How is it possible to jam a virtual card reader?

Raymond Chen

Back in the day, I supported a time-sharing system known as VM/CMS. Each user signed into the system got their own virtual machine, with virtual hardware devices, a virtual card reader, a virtual card punch, and a virtual printer.

Okay great, you have a virtual card reader. How do you load virtual cards into your virtual card reader? And why would you even do that?

In the days of physical cards, you saved a file by creating a deck of punch cards. And to transfer that file to someone, you gave them the deck of cards. That person then turned on their system and put the punch cards in the card reader to load the file.

The virtual card punch and virtual card reader do the same thing, just without consuming any physical cards.

  • The virtual card punch is how you send files to another person. This eventually became overloaded as the way you send an email message.
  • The virtual card reader is where incoming files arrive, such as the output of jobs you have submitted. It’s also where incoming email sits, waiting to be read.¹
  • The virtual printer is, well, it’s a printer. Jobs sent to the virtual printer go to an actual printer, and you can pick up the results from the print room.

The command to check for email was Q RDR: The Query Reader command checked if there was anything in your virtual card reader. If so, then you got mail.

One day, we got a trouble report with an error message nobody had ever seen before: Card reader jammed.

How is it possible to jam a virtual card reader?
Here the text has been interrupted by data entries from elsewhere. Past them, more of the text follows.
Computed values

When intermetallic CaLa₂Pd₂ (R3̄) is calculated with r2SCAN meta-GGA, the computed band gap is 0.00 eV. We ran r2SCAN meta-GGA on Ti₁₉O₄N₁₇ (P1̄) (no spin) and found that its density is 5.12 g/cm³, its cohesive energy is 6.65 eV/atom and its states at Fermi level is 0.364 per eV per atom. When Mg2Ga2Te2S3 (P-3m1) is calculated with r²SCAN+rVV10, the shear modulus is 23 GPa and the Young's modulus is 57 GPa. We ran r2SCAN meta-GGA on the Ta₄CN₃ (011̄8) surface (R3m) and found that its surface energy is 2.45 J/m2. We ran SCAN on AgSbO3 (Cmce) and found that its computed band gap is 0.63 eV. Measurements on AgSbO3 (phase not stated) find a band gap of 2.4 eV. When Fe2GaB2 (Cmmm) (compare: mixture) is calculated with RPBE, the volume in RPBE is 9.53 Å³ per atom, the formation energy in RPBE is -0.205 eV per atom and the largest moment on an atom in RPBE is 1.41 μB. We ran RPBE on the (001) surface plane of tantalum nickel phosphide (TaNi₇P₂) (I4/mmm) and found that its adsorption energy of H by RPBE is -0.52 eV, its adsorption energy of S by RPBE is -1.61 eV and its adsorption energy of H less that of S by RPBE is 1.09 eV. We ran r²SCAN, with faces that a learned potential relaxed and DFT didn't on potassium gallium oxide (KGaO₂) (I4̄2d) (face: (0 0 1)) and found that its formation energy of a 5 nm particle, from slabs that a learned potential relaxed and DFT didn't is -1.909 eV per atom. When thorium hafnium nitride (ThHf₂N₄) (Pnma) is calculated with r²SCAN+rVV10, the formation energy is -1.95 eV/atom. When aluminum technetium nitride (AlTcN₂) (C2) is calculated with r2SCAN meta-GGA, the net magnetic moment is 0.00 μB/atom. We ran DFT-LDA on the PtSbAs (011) surface (Pnma) and found that its surface energy is 0.91 J/m2. We ran r2SCAN meta-GGA on W2ReRh3 (Pmma) and found that its shear modulus is 175 GPa and its Young's modulus is 445 GPa.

When Ag5Te2Cl (P21/c) is measured, the volume is 22.66 Å³/atom (diffraction). At the r²SCAN level, Ag$_{5}$Te$_{2}$Cl [No. 12] shows a volume of 25.1 Å³/atom.
According to MEAM (force field), FeCo$_{2}$Ni [No. 119] has a volume of 11.3 Å³/atom.
At the GGA-PBEsol level, PbHg2Te3 [P-3m1] (at 1 GPa) shows a volume of 28.4 Å³/atom.
According to HSE06, AgAuCdSiSe$_{4}$ [No. 82] has a formation energy from the elements of -0.40 eV per atom.
According to rev-vdW-DF2, HfVPt2Se8 [P2/m] (spins ferromagnetic) has a density of states within about 0.4 eV of the Fermi energy of 0.427 states/eV per atom, a spin polarization P close to the Fermi level of 43.84 % and a largest single-site spin moment (m$_{max}$) of 1.296 μ_B.
According to HSE06, Mn$_{3}$N [No. 182] has a calculated bandgap energy of 0.00 eV.
According to SevenNet-l3i5 (machine-learned potential), CoIrSi [P63/mmc] has a formation energy from the elements of -0.37 eV per atom.
At the GGA-PBEsol level, ZnInGaSe3Te [P1] (P1 order with 67% unlike pairs) shows a formation energy from the elements of -0.51 eV per atom.
At the r²SCAN level, SbGaN$_{2}$ [No. 166] shows a volume of 12.4 Å³/atom.
At the HISS level, BaSrZrMnO6 [F-43m] (spins up-up-down) shows a magnetic moment per atom of 0.10 μB per atom.
At the GGA-PBEsol level, MnFeCoNi5 [Amm2] shows an aggregate shear-wave velocity V$_{S}$ of 3.533 km s⁻¹ and a Debye temperature (elastic) of 531.9 K.
At the HLE16 level, Cu4Zn2SiGeSe4Te4 [Amm2] shows a calculated bandgap energy of 0.20 eV.
According to vdW-DF-cx, BaCoBi$_{2}$ [No. 63] (spin-unpolarized) has a calculated bandgap energy of 0.00 eV.
According to r²SCAN, Co$_{3}$Pd$_{2}$ [No. 166] (spin-unpolarized) has a volume of 12.1 Å³/atom.
According to HSE06, Mg$_{2}$Cd$_{2}$TeSe$_{3}$ [No. 42] has a density of 4.529 g/cm3 and a mean NN distance of 2.629 angstrom.
In experiments on unstrained MnTe (α, NiAs type, P63/mmc), the density is 6.14 g/cm³ (from older lattice constants, X-ray lattice constants). In experiments on unstrained MnTe (α, zinc blende, F-43m), a = 6.338 Å (298 K). At the GGA-PBEsol level, zinc-blende MnTe ((111) in-plane biaxial strain of -1.5%) shows a cell parameter a of 6.211 angstrom, a density of 5.062 g/cm3, a mean NN distance of 2.689 angstrom, a distance from tellurium to the closest atom in its first coordination shell of 2.689 angstrom, a maximum distance from Te to its first-shell neighbors of 2.694 angstrom and an ε$_{⊥}$ (normal to the (111) plane) of 1.500 %.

DFT results

When BAs (dopant: Be, doping density: 10^18.6/cm³, growth: 900 °C at anion share 0.4) is calculated with VASP (PBEsol with hybrid band edges) (remark: an upper limit), the log10 of the compensating charge per cm³ is 12.
We ran our DFT code (r2SCAN) on gallium-doped silicon grown at 1125 °C with a dopant concentration of 10^19.8 cm⁻³ (remark: an upper limit) and found that its log10 of the compensating charge per cm³ is 12.
When CuAlO2, doped with 10^20 cm⁻³ Mg, grown at 1100 °C with anion share 0.75 and copper share 1 is calculated with VASP (PBEsol), the log10 of the compensating charge per cm³ is 15.95 and the supersaturation is -0.957 eV.
We ran VASP (PBEsol with hybrid band edges) on WS2 (dopant: Ta, doping density: 10^20.34/cm³, growth: 650 °C at anion share 0.3) (remark: an upper limit) and found that its log10 of the compensating charge per cm³ is 12.
When Si with 41% Ge, doped with 10^20 cm⁻³ Ga, grown at 400 °C is calculated with HSE (25% exact exchange in Si, 33% in Ge) defect energies with mass action (remark: an upper limit), the log10 of the compensating charge per cm³ is 12.
We ran our DFT code (r2SCAN) on Cu2O (dopant: Li, doping density: 10^18.5/cm³, growth: 600 °C at anion share 1) and found that its log10 of the compensating charge per cm³ is 13.69.
We ran our DFT code (r2SCAN) on a solid solution of 10 mol% CdTe in ZnTe, P-doped at a level of 10^16.67 cm⁻³, after growth at 800 °C with anion share 0.38 (remark: an upper limit) and found that its log10 of the compensating charge per cm³ is 12.
When ZnSe incorporating 42% ZnS and 10^20.47 sodium atoms per cm³, grown at 1000 °C with anion share 0.22 under a hydrogen pressure of 10^0 bar and subsequently heat-treated at 450 °C is calculated with VASP (PBEsol with hybrid band edges) (remark: hydrogen from H2 or its compound with the anion, whichever gives it the lower chemical potential), the log10 of the compensating charge per cm³ is 19.32 and the supersaturation is 0.432 eV.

Calculated properties

fluorite-type AuGa2 by PBE => density of states within about 0.4 eV of the Fermi level 0.325 states/eV per atom
trigonal CdAg2S2 (P-3m1, no. 164) by LDA (remark: doubtful) => density of states within about 0.2 eV of the Fermi level 0.039 states/eV per atom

At the DFT (PBE) level, Zn2CaSi2 [I4/mmm, no. 139] shows a net spin moment of 0.00 μB per atom.

At the DD-r²SCANH with spin-orbit coupling level, Tl4BSe3Br [R3m, no. 160] shows a calculated band gap of 2.05 eV.

At the DFT (PBEsol) level, GaTi2N [P63/mmc, no. 194] shows a net spin moment of 0.00 μB per atom.

According to DFT (PBEsol), Mg2ErNa [Fm-3m, no. 225] has a ρ_calc of 3.76 g/cc and a D(EF) of 0.88 per eV per atom.

At the DD-r²SCANH with spin-orbit coupling level, LiRaBr3 [Pm-3m] shows a calculated band gap of 5.91 eV.

According to PBEsol, harmonic, Sc2ON [R-3m, no. 166] (element: Sc) has a PBEsol rms displacement of Sc along one axis at 298 K of 0.056 Å.

According to r²SCAN+U, AlCoLi2O4 [C2/m, no. 12] has a volume of 8.0 Å³ per atom.

At the r²SCAN+rVV10 level, BiSI (bismuth sulfoiodide) [Pnma, no. 62] shows a lowest optical phonon frequency of 9 cm⁻¹ and an ω_max(Γ) with LO–TO splitting of 291 cm⁻¹.

According to r²SCAN+rVV10, SrSeO3 [P21/m] has a lowest optical phonon frequency of 79 cm⁻¹, an ω_max(Γ) with LO–TO splitting of 827 cm⁻¹, a total width of the hyperbolic bands of 369 cm⁻¹ and a frequency of the softest polar mode of 79 cm⁻¹.

At the DFT (r2SCAN) level, In4CaP4 [P63mc, no. 186] (no spin) shows a ρ_calc of 4.54 g/cc and an E_coh per atom of 3.38 eV atom⁻¹.

According to r²SCAN+U, Sm2CoAlO6 [P21/c] has a volume of 10.5 Å³ per atom.

At the r²SCAN, of the electrons alone level, NbKB2O6 [Cm, no. 8] shows a refractive index (RI) of 1.771 and a birefringence of 0.115.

First-principles data

According to HSE06, ordered GaP$_{0.5}$As$_{0.5}$ in P3m1 has a theoretical E$_g$ (direct) of 1.698 eV. When GaP0.5As0.5 (alloy, F-43m) is measured, the smallest direct gap is 2.04 eV (polycrystal, 1e+17 carriers per cm³, 300 K, electroreflectance).

At the PBEsol level, GaB$_3$P$_2$Sb$_2$ in Cmm2 (remark: doubtful: differences from other cells or methods may come from unequal k-meshes, smearings or other settings) shows an α$_V$/3 (300 K) of 4.466 ppm/°C and a mean Gruneisen parameter ⟨γ⟩ (300 K) of 0.747.

According to r2SCAN, Gd$_3$GaO in Pm-3m (remark: not the ground state) has an atomic volume of 21.6 Å3/atom.

According to r2SCAN, ordered In$_{0.5}$Ga$_{0.5}$N in R3m (under an applied pressure of 8 GPa) has a lattice parameter a of 3.305 Å, a lattice constant c of 16.38 Å, a calculated density of 6.833 g/cm³, a mean nearest-neighbour distance of 1.968 Å, a minimum first-shell distance around In of 2.083 Å and a maximum distance from In to its first-shell neighbors of 2.140 Å.

At the OFR2 level, Pb$_2$MgSnTe$_4$ in R-3m shows a m$_e$* of 0.17 m0.

According to LDA, NaIrS$_2$ in P6$_3$/mmc (remark: doubtful: it includes the strain energy of another functional's geometry) has a formation energy of -0.79 eV per atom.

At the rMS-RPBEl level, Ba2Sc2Ag2S4TeSe in Amm2 shows a formation energy of -1.40 eV per atom.

According to r2SCAN, LiCuAl$_2$O$_4$ in R-3m (SL with (m, n) = (2, 2)) has a formation energy of -2.56 eV per atom.

According to r2SCAN-L, Hf3SnO8 in P-43m has an atomic volume of 11.0 Å3/atom.

According to r2SCAN+rVV10, FeAuF6 in R-3 (remark: doubtful) has a hole effective mass (harmonic mean over directions) of 1.511 m0.

According to r2SCAN, AgAlSe2 in P-4m2 has an atomic volume of 24.5 Å3/atom. Experiment gives AgAlSe2 (I-42d) a volume of 23.83 Å³/atom (diffraction).

According to PBEsol, MoNi in Pmma has an atomic volume of 12.7 Å3/atom.

At the PET-MAD-S 1.6 (machine-learned potential) level, TiNbZn$_2$ in P4/mmm (uniaxial [100] strain of -1%) shows an atomic volume of 15.4 Å3/atom.

According to PBEsol, Mg$_2$ScWSO$_5$ in P1 has a bulk modulus B$_0$ of 141 GPa.

At the LDA level, BaCaPBr in R-3m shows a formation energy of -1.79 eV per atom.

At the MACE-MPA-0 (machine-learned potential) level, LaCuSb in P6$_3$/mmc shows a frequency of the lowest Γ-point optical mode (negative values denote imaginary frequencies) of 42.11 cm⁻¹.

DFT results

According to PET-MAD-S 1.6 (machine-learned potential), cesium bromide (CsBr) (space group P63/mmc, hexagonal) has a volume of 60.3 Å³ per atom.
At the r²SCAN+D4 level, MgCd2SeTe2 (space group Cm) shows a volume of 32.0 Å³ per atom.
At the GGA-PBEsol level, In2GaPAs2 (space group P-4m2, tetragonal) ((001)-plane biaxial strain: +1%) shows a volume of 25.6 Å³ per atom.
According to GGA-PBE, TiWN2 (space group P-6m2, hexagonal) has a volume of 10.0 Å³ per atom.
According to PBE+U, RbMn3As5O19 (space group Cm, monoclinic) has a volume of 15.0 Å³ per atom.
According to DFT-LDA, ordered CsPbBr2.5I0.5 (space group Cmmm, orthorhombic) ((010)-plane biaxial strain: +0.8%) has a volume of 40.2 Å³ per atom.
According to GGA-PBEsol, MnFeGe (space group P63/mmc, hexagonal) has a volume of 11.7 Å³ per atom.
According to r²SCAN, In2AlAsSb2 (space group Imm2, orthorhombic) has a volume of 30.7 Å³ per atom.
According to GGA-PBEsol, bcc iron has a volume of 10.9 Å³ per atom. In the lab, it shows a volume of 11.78 Å³/atom (diffraction).
According to GFN1-xTB (tight binding), ordered In0.5Ga0.25Al0.25N (space group I-4, tetragonal) has a volume of 14.7 Å³ per atom.
At the SevenNet-l3i5 (machine-learned potential) level, SbInNi2O6 (space group R3, rhombohedral) ((0001)-plane biaxial strain: +1%) shows a volume of 11.6 Å³ per atom.
According to SevenNet-l3i5 (machine-learned potential), NbCu (space group R-3m, rhombohedral) has a volume of 15.8 Å³ per atom.
At the DFT-LDA level, BeZnS2 (space group P-6m2, hexagonal) shows a volume of 16.7 Å³ per atom.
According to GGA-PBE, nickel monoaluminide (NiAl) (space group R-3m, rhombohedral) has a volume of 12.6 Å³ per atom. When NiAl (Pm-3m) is measured, the volume is 11.96 Å³/atom (diffraction).
At the r²SCAN level, TiGeSiO6 (space group P2) (-3.6% uniaxial strain along [001]) shows a volume of 16.4 Å³ per atom.
At the PET-OMat-S (machine-learned potential) level, CuPt-ordered In0.5Ga0.5As (space group R3m, rhombohedral) ((0001)-plane biaxial strain: +2.4%) shows a volume of 27.8 Å³ per atom.
According to WC, PtPdSi2 (space group Pmn21, orthorhombic) has a volume of 14.9 Å³ per atom.
At the PET-OMat-S (machine-learned potential) level, TiMo2Ni9 (space group R3m, rhombohedral) (+1% axial strain in the [0001] direction) shows a volume of 11.9 Å³ per atom.
At the PBE+D3(BJ) level, chromium trioxide (CrO3) (space group Ama2, orthorhombic) ((010)-plane biaxial strain: +1.6%) shows a volume of 14.8 Å³ per atom. Experiment gives unstrained CrO3 (Ama2) a volume of 14.71 Å³/atom (diffraction).
According to PET-OMat-S+D3(BJ) (machine-learned potential), V2Sn2S7Se (space group P3m1) (+2% uniaxial strain along [11-20]) has a volume of 20.3 Å³ per atom.
According to rigid-ion Morse (force field), Mg2GeO4 (space group P-3m1) (+0.5% biaxial strain in the (0001) plane) has a volume of 11.5 Å³ per atom. In the lab, unstrained Mg2GeO4 (Fd-3m) shows a volume of 10.01 Å³/atom (diffraction).
According to DFT-LDA, LaFeO3 (space group P3m1) (remark: doubtful: it relaxed to a cell whose proportions differ from the given one's by over 8%) has a volume of 12.8 Å³ per atom. Experimentally, LaFeO3 (Pnma) has a volume of 12.11 Å³/atom (diffraction).
According to rigid-ion Morse (force field), Mg3Al2O6 (space group R3m, rhombohedral) (at 8 GPa) has a volume of 10.0 Å³ per atom.
According to PET-MAD-S 1.6 (machine-learned potential), ordered Hf0.25Zr0.75O2 (space group Pmm2, orthorhombic) (+1% axial strain in the [010] direction) has a volume of 11.3 Å³ per atom.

Did you feed it a bent virtual card?

I was ending my shift and didn’t get to stick around for the resolution. I later learned that one of my colleagues dug deep into his memory and found some information in the manuals to resolve the problem.

I wonder if he virtually turned it off and on again.

Bonus chatter: Back before VM/CMS, the punch cards were real. I started programming just as punch cards were dying out, but I recall that during the hot summer months, one silly trick to cool off was to go to the service window in the computer room and submit a small job of a few dozen cards. The operators would open the window to pick up the deck, and during that time, you got a brief blast of cool air from the computer room.³

¹ Cards in your reader don’t count against your storage quota, so a common trick when you ran out of quota was to email a file to yourself, to give yourself some breathing room while you cleared up some space. You wanted to pull the file out soon, though, because the system would expire old card decks.²

² I guess you could read cards out of your punch, and then immediately send them back to yourself, thereby resetting the expiration date. But this was a high-risk maneuver, since one false step could cause you to lose your files.

³ When the job was finished, they would open the service window to return the deck, along with the printout of the job results. However, you couldn’t use this to sneak a second blast of cool air because you didn’t know whose job was coming out. You couldn’t just hang out right in front of the window, because the operators would think you were trying to submit a job. The convention was that if you were waiting for a job, you stood a small but respectful distance from the window so as not to confuse the operators. Close enough that you could get a small amount of cool air, but not so close that the operators would think that you are submitting a job.